» **Goal of the exercise**
In how many lines of the records below does the word "titanium" appear? Reply with the number only.

» **Given entries**

Calculated properties

- tetragonal lead calcium hafnium oxide (PbCaHf2O6) (P4/mmm, tetragonal): PBEsol lowest zone-center optical phonon frequency (negative if imaginary) -198.9 1/cm
- cubic Li-Ag-Cd compound LiAg2Cd (Fm-3m, cubic), on the lattice of MgAg2Cd: r²SCAN DOS within ~0.2 eV of EF 0.296 states/eV per atom, Fermi velocity averaged over the Fermi surface 12.13 10⁵ m/s
- orthorhombic Ru-Co compound Ru11Co (Pmm2, orthorhombic): rVV10 DOS within ~0.4 eV of EF 0.987 states/eV per atom, near-EF spin polarization -0.05 %, largest atomic spin magnetic moment 0.753 μB
- rhombohedral Sr-Zr-Pd-Bi compound SrZrPd2Bi2 (R3m, rhombohedral): PBEsol volume 24.8 Å³ per atom
- Nb2AsP (Imm2), -1% uniaxial strain along [100]: PBE maximum distance from As to its first-shell neighbors 2.633 Å, mean transverse strain ε_trans 0.318 %
- cubic ordered Si0.5Ge0.5 (Fm-3m, cubic): PBE volume 18.0 Å³ per atom
- rhombohedral barium germanate (R32, rhombohedral): r2SCAN+rVV10 electron band mass 0.39 m_e
- orthorhombic Ag-Cu-Ni-Pb compound Ag3Cu2NiPb2 (Amm2, orthorhombic), on the lattice of Ag3Cu2NiSn2: PBEsol DOS within ~0.2 eV of EF 0.375 states/eV per atom
- tetragonal Sr-Bi compound Sr2Bi (I4/mmm, tetragonal): PBE volume 40.0 Å³ per atom; vs experimental value: volume = 36.98 Å³/atom (diffraction)
- rhombohedral W-Mo-Co compound W3Mo3Co7 (R3m, rhombohedral): PET-OMat-S (machine-learned potential) heat of formation -0.03 eV per atom
- rhombohedral ordered Sc0.8Al0.2N (R-3m, rhombohedral), +3% biaxial strain in the (0001) plane: LDA volume 10.8 Å³ per atom
- rhombohedral tantalum tungsten carbide (TaWC2) (R-3m, rhombohedral), +1.12% shear strain between [11-20] and [0001]: LDA calculated band gap 0.00 eV
- tetragonal lead strontium zirconium oxide (PbSrZr2O6) (P4mm, tetragonal): LDA (remark: doubtful: it includes the strain energy of another functional's geometry) heat of formation -3.23 eV per atom
- wurtzite aluminum antimonide (P63mc, hexagonal), +2.25% biaxial strain in the (0001) plane: LDA lattice strain Δd/d0 of the (0001) planes -1.054 %
- trigonal ordered MoSe0.5S1.5 (P3m1, trigonal), +1.6% biaxial strain in the (0001) plane, other dimensions held: HSE06@PBE calculated minimum direct band gap 1.540 eV
- orthorhombic titanium vanadium silicide (TiVSi2) (Cmmm, orthorhombic), at 12 GPa: PET-MAD-S 1.6 (machine-learned potential) volume 12.6 Å³ per atom
- orthorhombic tantalum tungsten nitride (Ta3WN4) (Imm2, orthorhombic), +1% biaxial strain in the (010) plane: r²SCAN DOS within ~0.2 eV of EF 0.272 states/eV per atom, E(ε) − E(0) 5.031 meV per atom, average in-plane normal stress (+ tensile, − compressive) 7.538 GPa
- triclinic Na2H4NiSe2O10 (P-1, triclinic), -2% biaxial strain in the (100) plane: PBE (remark: doubtful: the differences between the cells may be largely numerical noise or rounding) hole conductivity effective mass (directional harmonic mean) 7.569 m_e
- monoclinic LaAu3SiAl (P2/m, monoclinic): PBEsol calculated band gap 0.00 eV
- orthorhombic Ge2CO6 (C222, orthorhombic), on the lattice of Si2CO6: r²SCAN (remark: doubtful) hole conductivity effective mass (directional harmonic mean) 3.136 m_e
- trigonal ordered In0.75Ga0.25Se0.75S0.25 (P3m1, trigonal), -1.5% biaxial strain in the (0001) plane: LDA E(ε) − E(0) 3.551 meV per atom, average in-plane normal stress (+ tensile, − compressive) -1.473 GPa
- trigonal beryllium bismuth bromide (Be2BiBr) (P3m1, trigonal), on the lattice of Be2BiI: HSE06 calculated band gap 0.00 eV
- VS2, sheet: LDA lowest zone-center optical phonon frequency (negative if imaginary) 253.2 1/cm
- In7P5As2 (R3m): PET-OMAD-S (machine-learned potential) heat of formation -0.20 eV per atom
- monoclinic Mg4HfSiO8 (C2/m, monoclinic), +2% uniaxial strain along [010]: PBE lattice constant a 10.36 Å, b 6.090 Å, c lattice constant 6.023 Å, volumetric mass density 4.636 g/cm³, average nearest-neighbor distance ⟨dNN⟩ 1.917 Å, shortest O–neighbor distance in the first coordination shell 1.789 Å
- rhombohedral chromium(III) selenide (R-3, rhombohedral), +2.4% biaxial strain in the (0001) plane: PBE lattice strain Δd/d0 of the (0001) planes -1.983 %
- rhombohedral zinc silicon nitride (R3m, rhombohedral): PBEsol hole conductivity effective mass (directional harmonic mean) 0.533 m_e
- AsGa2AlN4 (P-4m2): PET-OMAD-S (machine-learned potential) lowest zone-center optical phonon frequency (negative if imaginary) -170.3 1/cm
- tetragonal lanthanum titanium iron oxide (La2TiFeO6) (P4/mmm, tetragonal), at 5 GPa: PBEsol (remark: doubtful) largest atomic spin magnetic moment 1.323 μB
- trigonal vanadium molybdenum carbide (VMoC) (P3m1, trigonal), +0.5% biaxial strain in the (11-20) plane: optB88-vdW DOS within ~0.2 eV of EF 0.510 states/eV per atom, Fermi velocity averaged over the Fermi surface 4.424 10⁵ m/s
- HfZr2TiO8 (C222): r²SCAN electron band mass 0.94 m_e
- trigonal lanthanum titanium scandium oxide (LaTiSc2O6) (P-3m1, trigonal): SevenNet-0 (machine-learned potential) lowest zone-center optical phonon frequency (negative if imaginary) -135.1 1/cm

» **Answer to the exercise**
3